This work addresses template-free 3D modeling of articulated objects from monocular video, targeting high-fidelity novel-view synthesis, editability, and controllable animation. We propose a skeleton-guided differentiable 3D Gaussian deformation framework: (i) a novel skeleton-aware node control mechanism that automatically extracts a sparse, semantics-motion-coupled skeletal structure directly from the Gaussian field; and (ii) learnable skinning weights combined with a pose-dependent neural deformation module to jointly optimize geometry and appearance. Our method requires no manual initialization or category-specific priors. Evaluated on diverse articulated object videos, it significantly outperforms existing template-free approaches. It enables real-time pose retargeting, motion transfer, and interactive editing—while preserving high-fidelity, photorealistic novel-view rendering.

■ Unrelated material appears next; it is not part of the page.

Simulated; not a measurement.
{"formula": "CsYbCoS3", "space_group": "Cmcm", "property": "Bader charges", "method": {"name": "r²SCAN+rVV10, with Bader's analysis of the density", "program": "our DFT code", "known_error": "In our tests on over 100 crystals, our DFT code's and VASP's mean charges of an element differed by 0.01 e in the median, and by about 0.3 e at most, in perchlorates, where our DFT code's match a calculation with all the electrons."}, "notes": ["A Bader charge is not an oxidation state: in a salt it's usually smaller, and in an alloy it also counts how the atoms share the space.", "Our own script averages the atoms' charges, and gives any maximum of the density on a bond between two like atoms of a non-metal or metalloid to those atoms.", "Electrons between the atoms, as in an electride, count as an atom's unless the density has a maximum there.", "The values leave out spin–orbit coupling.", "The remaining notes are on the crystal's structure and ground state.", "r²SCAN binds trivalent Yb too weakly, by about 0.6 eV for each Yb atom beyond its usual error, and divalent YbCl₂ by 0.4, in our tests against measurement. It also puts Yb's filled 4f levels too high, which narrows the gap of a compound of divalent Yb or closes it.", "r²SCAN+rVV10 can give a metal moments that are too large, or that the real one lacks, and can choose the wrong order."], "caution": "The crystal's structure or ground state is in some doubt; see the notes after the results.", "structure": {"cell": {"a": 3.918, "b": 15.216, "c": 10.36}, "sites": [["Cs", "4c", 0, 0.263, 0.25], ["Yb", "4a", 0, 0, 0], ["Co", "4c", 0, 0.5372, 0.25], ["S", "4c", 0, 0.9527, 0.25], ["S", "8f", 0, 0.386, 0.5639]], "relaxed_in": "r²SCAN+rVV10", "starting_structure": "a calculated one from the Materials Project"}, "values": {"mean_charges_e": {"Cs": 0.82, "Yb": 1.8, "Co": 0.85, "S": -1.16}, "mean_basin_volumes_Å3": {"Cs": 36.1, "Yb": 14.1, "Co": 12.5, "S": 30.6}}, "ground_state": {"method": "r²SCAN+rVV10", "program": "our DFT code", "energy_above_hull_meV_per_atom": 0, "magnetic_order": "antiferromagnetic"}, "notes_on_the_results": {"notes": ["The remaining notes are on the crystal's structure and ground state.", "With an open 4f shell on Yb, the crystal may really have a gap: in our tests r²SCAN left none in NaYbS₂, to which HSE06 gave 2.2 eV."]}, "run_times": {"this_property": ["Our DFT code, r²SCAN+rVV10 single point with Bader charges (24 atoms, 144 k-points, spin-polarised): 5.5 min on 16 vCPUs (AMD EPYC)."]}}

This paper considers the problem of modeling articulated objects captured in 2D videos to enable novel view synthesis, while also being easily editable, drivable, and re-posable. To tackle this challenging problem, we propose RigGS, a new paradigm that leverages 3D Gaussian representation and skeleton-based motion representation to model dynamic objects without utilizing additional template priors. Specifically, we first propose skeleton-aware node-controlled deformation, which deforms a canonical 3D Gaussian representation over time to initialize the modeling process, producing candidate skeleton nodes that are further simplified into a sparse 3D skeleton according to their motion and semantic information. Subsequently, based on the resulting skeleton, we design learnable skin deformations and pose-dependent detailed deformations, thereby easily deforming the 3D Gaussian representation to generate new actions and render further high-quality images from novel views. Extensive experiments demonstrate that our method can generate realistic new actions easily for objects and achieve high-quality rendering.